From today, you can swipe your phone instead of your debit card
Paying for items under €30 in shops can now be done by swiping your mobile phone against a contactless terminal.
Google is launching Android Pay in Ireland today, meaning those with Samsung, Sony and other Android phones can now pay for items in stores by swiping their phones.
The system will work anywhere that accepts Mastercard or Visa contactless debit and credit cards issued by AIB or KBC.
This includes convenience stores such as Spar, Mace and Londis, food chains such as McDonald's and KFC and other major retail chains such as Tesco, Boots and Eason.
Over half of phones sold in Ireland are Android phones.
Android Pay will work with most Android phones sold here in the last three years.
But the phones must have a near-field communication (NFC) chip and use a relatively recent version of Android ('KitKat' 4.4 or newer). The system is not compatible with iPhones.
There will be no additional charge to using the phone as a payment method.
However, standing charges associated with the accounts will apply.
As with other forms of contactless payments, there is a €30 limit on transactions and a cap of five transactions per day. Bigger individual transactions are accepted at some retailers.
The move makes Android Pay the first phone payment system in Ireland. Apple was thought to be preparing the introduction of Apple Pay into the Irish market by the start of 2017, but this now looks unlikely.
Samsung Pay has also been delayed, with a 2017 date now likely for the UK market and no confirmation of an Irish launch.
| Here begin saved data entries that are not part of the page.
Relaxed structures: Pmmn Ag3Sn(001) on P42/mnm MgSb2O6(001)

3 cells of Ag3Sn(001) on 4 of MgSb2O6(001), with [100] along [100]; the film is strained by +3.0% and −2.4% in the plane and −0.4% along its normal. The learned potential PET-MAD placed the film on the substrate, for up to three pairs of terminations. DFT then relaxed up to 6 Å on each side of the interface, with the rest of the substrate held and the rest of the film rigid, and the same atoms of each slab alone.

The interface (54 Ag, 16 Mg, 96 O, 32 Sb and 18 Sn atoms), relaxed in r2SCAN+rVV10:
216
Lattice="4.6503 0 0 0 18.6011 0 0 0 46.08" pbc="T T F"
O 1.28 1.277 6.591
O 3.373 3.37 6.587
O 1.28 5.928 6.591
O 3.373 8.02 6.587
O 1.28 10.578 6.591
O 3.373 12.67 6.587
O 1.28 15.228 6.591
O 3.373 17.321 6.587
Sb 0 0 7.027
Sb 0 4.65 7.027
Sb 0 9.3 7.027
Sb 0 13.95 7.027
Mg 2.325 2.324 8.201
Mg 2.325 6.974 8.201
Mg 2.325 11.624 8.201
Mg 2.325 16.275 8.201
O 3.736 0.913 8.503
O 0.914 3.735 8.502
O 3.736 5.564 8.503
O 0.914 8.385 8.502
O 3.736 10.214 8.503
O 0.914 13.035 8.502
O 3.736 14.864 8.503
O 0.914 17.685 8.502
Sb 0.001 -0.002 10.039
O 1.405 1.403 10
O 3.245 3.246 9.999
Sb 0.001 4.649 10.039
O 1.405 6.054 10
O 3.245 7.896 9.999
Sb 0.001 9.299 10.039
O 1.405 10.704 10
O 3.245 12.547 9.999
Sb 0.001 13.949 10.039
O 1.405 15.354 10
O 3.245 17.197 9.999
O 3.729 0.924 11.504
Sb 2.326 2.324 11.498
O 0.923 3.727 11.505
O 3.729 5.574 11.504
Sb 2.326 6.975 11.498
O 0.923 8.378 11.505
O 3.729 10.225 11.504
Sb 2.326 11.625 11.498
O 0.923 13.028 11.505
O 3.729 14.875 11.504
Sb 2.326 16.275 11.498
O 0.923 17.678 11.505
Mg 0 0 13.067
O 1.437 1.437 13.067
O 3.213 3.213 13.067
Mg 0 4.65 13.067
O 1.437 6.087 13.067
O 3.213 7.864 13.067
Mg 0 9.301 13.067
O 1.437 10.737 13.067
O 3.213 12.514 13.067
Mg 0 13.951 13.067
O 1.437 15.388 13.067
O 3.213 17.164 13.067
Sb 2.325 2.325 14.617
Sb 2.325 6.975 14.617
Sb 2.325 11.626 14.617
Sb 2.325 16.276 14.617
O 3.729 0.921 14.652
O 0.921 3.729 14.652
O 3.729 5.571 14.652
O 0.921 8.38 14.652
O 3.729 10.221 14.652
O 0.921 13.03 14.652
O 3.729 14.872 14.652
O 0.921 17.68 14.652
Sb 0 0 16.143
O 1.404 1.404 16.108
O 3.246 3.246 16.108
Sb 0 4.65 16.143
O 1.404 6.055 16.108
O 3.246 7.896 16.108
Sb 0 9.301 16.143
O 1.404 10.705 16.108
O 3.246 12.547 16.108
Sb 0 13.951 16.143
O 1.404 15.355 16.108
O 3.246 17.197 16.108
O 3.762 0.888 17.694
Mg 2.325 2.325 17.694
O 0.888 3.762 17.694
O 3.762 5.539 17.694
Mg 2.325 6.975 17.694
O 0.888 8.412 17.694
O 3.762 10.189 17.694
Mg 2.325 11.626 17.694
O 0.888 13.063 17.694
O 3.762 14.839 17.694
Mg 2.325 16.276 17.694
O 0.888 17.713 17.694
Sb 0.002 0.007 19.25
Sb 4.647 4.647 19.25
Sb 0.003 9.305 19.25
Sb 0.003 13.95 19.245
O 3.237 17.22 19.246
O 1.401 1.403 19.28
O 3.245 3.244 19.288
O 1.394 6.059 19.294
O 3.254 7.896 19.294
O 1.412 10.698 19.282
O 3.244 12.556 19.276
O 1.419 15.339 19.25
O 3.718 0.905 20.742
O 0.916 3.723 20.742
O 3.715 5.56 20.746
O 0.931 8.394 20.749
O 3.741 10.236 20.744
O 0.915 13.021 20.728
O 3.762 14.91 20.725
Sb 2.333 16.287 20.704
O 0.888 17.646 20.737
Sb 2.321 2.312 20.768
Sb 2.324 6.978 20.776
Sb 2.33 11.636 20.76
O 1.481 15.312 22.218
O 1.396 1.363 22.281
O 3.175 3.163 22.349
O 1.412 6.122 22.341
O 3.232 7.85 22.339
O 1.481 10.784 22.349
O 3.232 12.609 22.275
O 3.147 17.176 22.295
Mg 4.632 4.635 22.352
Mg 0.022 9.316 22.363
Mg 0.033 13.97 22.39
Mg 4.602 18.565 22.431
Sb 2.262 2.178 23.846
Sb 2.374 11.792 23.842
Sb 2.275 16.18 23.762
O 0.938 3.712 23.874
Sb 2.332 6.978 23.882
O 3.72 10.283 23.867
O 0.957 13.116 23.945
O 3.683 0.853 23.981
O 3.747 5.487 23.982
O 0.891 8.473 24.038
O 3.943 15.127 24.056
O 0.868 17.561 24.075
Sn 4.507 4.25 25.492
Sn 0.174 9.831 25.484
Sn 4.634 16.433 25.707
Ag 0.231 1.007 25.842
Ag 4.38 13.224 25.795
Ag 4.608 7.062 26.046
Ag 2.47 2.545 26.617
Ag 2.173 11.647 26.612
Ag 2.11 14.81 26.574
Ag 2.497 18.062 26.614
Ag 2.174 5.557 26.745
Ag 2.456 8.643 26.788
Ag 0.07 2.448 28.322
Ag 4.559 11.776 28.301
Ag 4.518 14.831 28.263
Ag 0.096 17.987 28.3
Ag 4.572 5.507 28.401
Ag 0.061 8.707 28.402
Sn 2.377 0.927 29.125
Sn 2.243 13.306 29.092
Ag 2.308 16.404 29.141
Ag 2.31 3.956 29.171
Sn 2.308 7.096 29.217
Ag 2.316 10.279 29.183
Ag 4.635 0.912 30.943
Sn 4.634 4.012 30.929
Ag 4.635 7.113 30.943
Sn 4.634 10.212 30.929
Ag 4.635 13.313 30.943
Sn 4.634 16.413 30.929
Ag 2.31 2.467 31.77
Ag 2.308 5.557 31.767
Ag 2.31 8.667 31.77
Ag 2.308 11.758 31.767
Ag 2.31 14.867 31.77
Ag 2.308 17.958 31.767
Ag 4.634 2.458 33.468
Ag 4.635 5.567 33.468
Ag 4.634 8.658 33.468
Ag 4.635 11.767 33.468
Ag 4.634 14.858 33.468
Ag 4.635 17.967 33.468
Sn 2.309 0.912 34.307
Ag 2.309 4.012 34.294
Sn 2.309 7.112 34.307
Ag 2.309 10.213 34.294
Sn 2.309 13.313 34.307
Ag 2.309 16.413 34.294
Ag 4.633 0.911 36.101
Sn 4.634 4.011 36.065
Ag 4.633 7.112 36.101
Sn 4.634 10.211 36.065
Ag 4.633 13.312 36.101
Sn 4.634 16.412 36.065
Ag 2.311 2.426 36.882
Ag 2.31 5.596 36.882
Ag 2.311 8.626 36.882
Ag 2.31 11.796 36.882
Ag 2.311 14.827 36.882
Ag 2.31 17.996 36.882
Ag 4.637 2.416 38.645
Ag 4.635 5.608 38.644
Ag 4.637 8.616 38.645
Ag 4.635 11.809 38.644
Ag 4.637 14.816 38.645
Ag 4.635 18.009 38.644
Ag 2.311 4.011 39.25
Ag 2.311 10.212 39.25
Ag 2.311 16.412 39.25
Sn 2.309 0.915 39.511
Sn 2.309 7.116 39.511
Sn 2.309 13.316 39.511

The strained slab of Pmmn Ag3Sn(001) alone (54 Ag and 18 Sn atoms), relaxed in r2SCAN+rVV10:
72
Lattice="4.6503 0 0 0 18.6011 0 0 0 26.88" pbc="T T F"
Sn 4.64 4.021 6.531
Sn 4.64 10.219 6.53
Sn 4.64 16.422 6.531
Ag 4.64 0.921 6.84
Ag 4.64 7.12 6.835
Ag 4.64 13.319 6.84
Ag 2.314 2.532 7.431
Ag 2.314 5.513 7.431
Ag 2.314 8.727 7.43
Ag 2.314 11.707 7.433
Ag 2.314 14.932 7.432
Ag 2.314 17.912 7.434
Ag 4.639 2.524 9.175
Ag 4.639 5.521 9.175
Ag 4.639 8.722 9.173
Ag 4.639 11.719 9.176
Ag 4.639 14.923 9.174
Ag 4.639 17.921 9.176
Sn 2.314 0.922 9.934
Sn 2.314 7.122 9.935
Sn 2.314 13.321 9.934
Ag 2.314 4.022 9.982
Ag 2.314 10.219 9.982
Ag 2.314 16.421 9.983
Ag 4.638 0.923 11.765
Sn 4.638 4.022 11.751
Ag 4.638 7.123 11.765
Sn 4.638 10.223 11.751
Ag 4.638 13.324 11.765
Sn 4.638 16.423 11.751
Ag 2.314 2.477 12.592
Ag 2.312 5.568 12.589
Ag 2.314 8.678 12.592
Ag 2.312 11.768 12.589
Ag 2.314 14.878 12.592
Ag 2.312 17.969 12.589
Ag 4.638 2.468 14.29
Ag 4.638 5.577 14.29
Ag 4.638 8.668 14.29
Ag 4.638 11.778 14.29
Ag 4.638 14.869 14.29
Ag 4.638 17.978 14.29
Sn 2.313 0.923 15.129
Ag 2.313 4.023 15.115
Sn 2.313 7.123 15.129
Ag 2.313 10.223 15.115
Sn 2.313 13.323 15.129
Ag 2.313 16.424 15.115
Ag 4.637 0.922 16.923
Sn 4.638 4.022 16.887
Ag 4.637 7.122 16.923
Sn 4.638 10.222 16.887
Ag 4.637 13.322 16.923
Sn 4.638 16.422 16.887
Ag 2.315 2.436 17.704
Ag 2.314 5.606 17.704
Ag 2.315 8.637 17.704
Ag 2.314 11.806 17.704
Ag 2.315 14.837 17.704
Ag 2.314 18.007 17.704
Ag 4.641 2.426 19.467
Ag 4.639 5.619 19.466
Ag 4.641 8.627 19.467
Ag 4.639 11.819 19.466
Ag 4.641 14.827 19.467
Ag 4.639 18.02 19.466
Ag 2.315 4.022 20.072
Ag 2.315 10.223 20.072
Ag 2.315 16.423 20.072
Sn 2.313 0.926 20.332
Sn 2.313 7.126 20.332
Sn 2.313 13.327 20.332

The move comes as use of contactless cards continues to grow in Ireland.
Visa, which is the largest contactless card company here, says users of its contactless cards complete over a million transactions per week using the system.
It says that the average Irish purchase value made with a Visa Debit contactless card is €8.09 and falling, indicating greater use for more casual purchases in convenience shops.
Irish people using Android Pay can also use the system when travelling in the US, UK, Poland, New Zealand and Hong Kong.